Tracking market patterns with yesterday’s headlines

A page from The Wall Street Journal.
Innovative research co-authored at Olin Business School uses the front page of The Wall Street Journal to gauge economic temperatures and measure stock market volatility.

New research co-authored by a finance expert from Olin Business School at Washington University in St. Louis uses an historic approach to predict times of stock market volatility and the resulting returns: back issues of The Wall Street Journal.

Manela
Manela

Asaf Manela, assistant professor of finance at Olin, along with Alan Moreira, assistant professor of finance at the Yale School of Management, relied on machine learning, big-data techniques to construct a text-based measure of market uncertainty, using the front pages of The Wall Street Journal going back to 1890. Analyzing the words in those headlines and stories allowed measurement of a news implied volatility index (NVIX).

“If I let you read the front page of The Wall Street Journal on any given day, you can probably tell a lot about how much people are worried about the future,” Manela said. “We used this big body of text to construct a news-implied volatility index going back more than a century.
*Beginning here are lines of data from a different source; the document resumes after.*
Estimates from a network trained on simulations for known or invented materials (not calculations):

Formula, Symmetry, Functional, Effective mass of electrons in the (001) plane [m_0]
ZnNi₂RhO₆, R3, ML-r2SCAN+U, 2.2
Sr(SeH)Br, P63mc, ML-r2SCAN+rVV10, 0.4
SrIn₂P₂, P6₃/mmc, ML-r²SCAN, 0.14
trirutile CoTa₂O₆, -, ML-r2SCAN+U, 4
AuNaIn₂Te₄, I4̄, ML-r2SCAN+rVV10, 0.08
Te₂P₄Pt₉S₂₄, P4̄m2, ML-r2SCAN+rVV10, 0.7
SrCa(SO₄)₂, R3̄, ML-r²SCAN, 0.5
NaHg₂AlS₄, I4̄, ML-r²SCAN, 0.21
BaVSbO₆, P312, ML-r2SCAN+U, 0.9
AgBiCd₂O₄, I4̄m2, ML-r²SCAN, 0.28
Li₂NiZr₂S₆, P3̄1m, ML-r²SCAN, 1.4
Na₂ScGaSe₄, I4̄, ML-r2SCAN+rVV10, 1.9
Mn₃SnO₈, P6₃mc, ML-r2SCAN+U, 1.6
Li₂Mg₁₀H₁₀, P6₄22, ML-r²SCAN, 0.8
RbNa3(NO3)4, R32, ML-r²SCAN, 2.3
RbReO₂Cl₄, P4̄2₁m, ML-r2SCAN+rVV10, 12
TlV₃O₆(TeO₃)₂, I4₁/amd, ML-r²SCAN, 8
Rb₃Sc₂Cl₉, P321, ML-r2SCAN+rVV10, 6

By looking at that index, we can ask things like ‘What were people worried about at different points in time?’ ”

The research finds that war and government policy-related concerns are most important to stock market investors, and are responsible for the bulk of the variation in average returns.
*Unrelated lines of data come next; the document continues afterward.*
Estimates from a network trained on simulations for known or invented materials

crystal & symmetry & case & theory & remark & result \\
\hline
LiCdFeS3 & Cm & (010) surface & ML-r2SCAN meta-GGA & - & E$_{surf}$ 0.50 J/m2 \\
Na2MnSiO4 & Pc & - & ML-r²SCAN+U & - & estimated VBM–CBM gap 2.97 eV \\
a-Zr-Zn-Si-O (cation ratio Zr:Zn:Si = 54:25:21) & - & - & ML-r²SCAN with HSE06's shift & a learned potential made the glass; this method failed a lab check & estimated band gap energy by the Tauc method 5.23 eV \\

“Times when this news implied volatility index is high are followed by above-average returns in normal times,” Manela said.

During the 1890-2009 period, which includes the Great Depression and two world wars, NVIX rises just before transitions into economic disasters, an important prediction of current asset pricing theories that emphasize rare disaster risk.

“The basic economic story is that times when the risk of war-related drops in economic activity increases, investors demand higher compensation for investing in stocks — in the form of higher future average returns,” Manela said. “Our measure of war risk indeed strongly predicts future average returns.”

The research paper is forthcoming in the Journal of Financial Economics.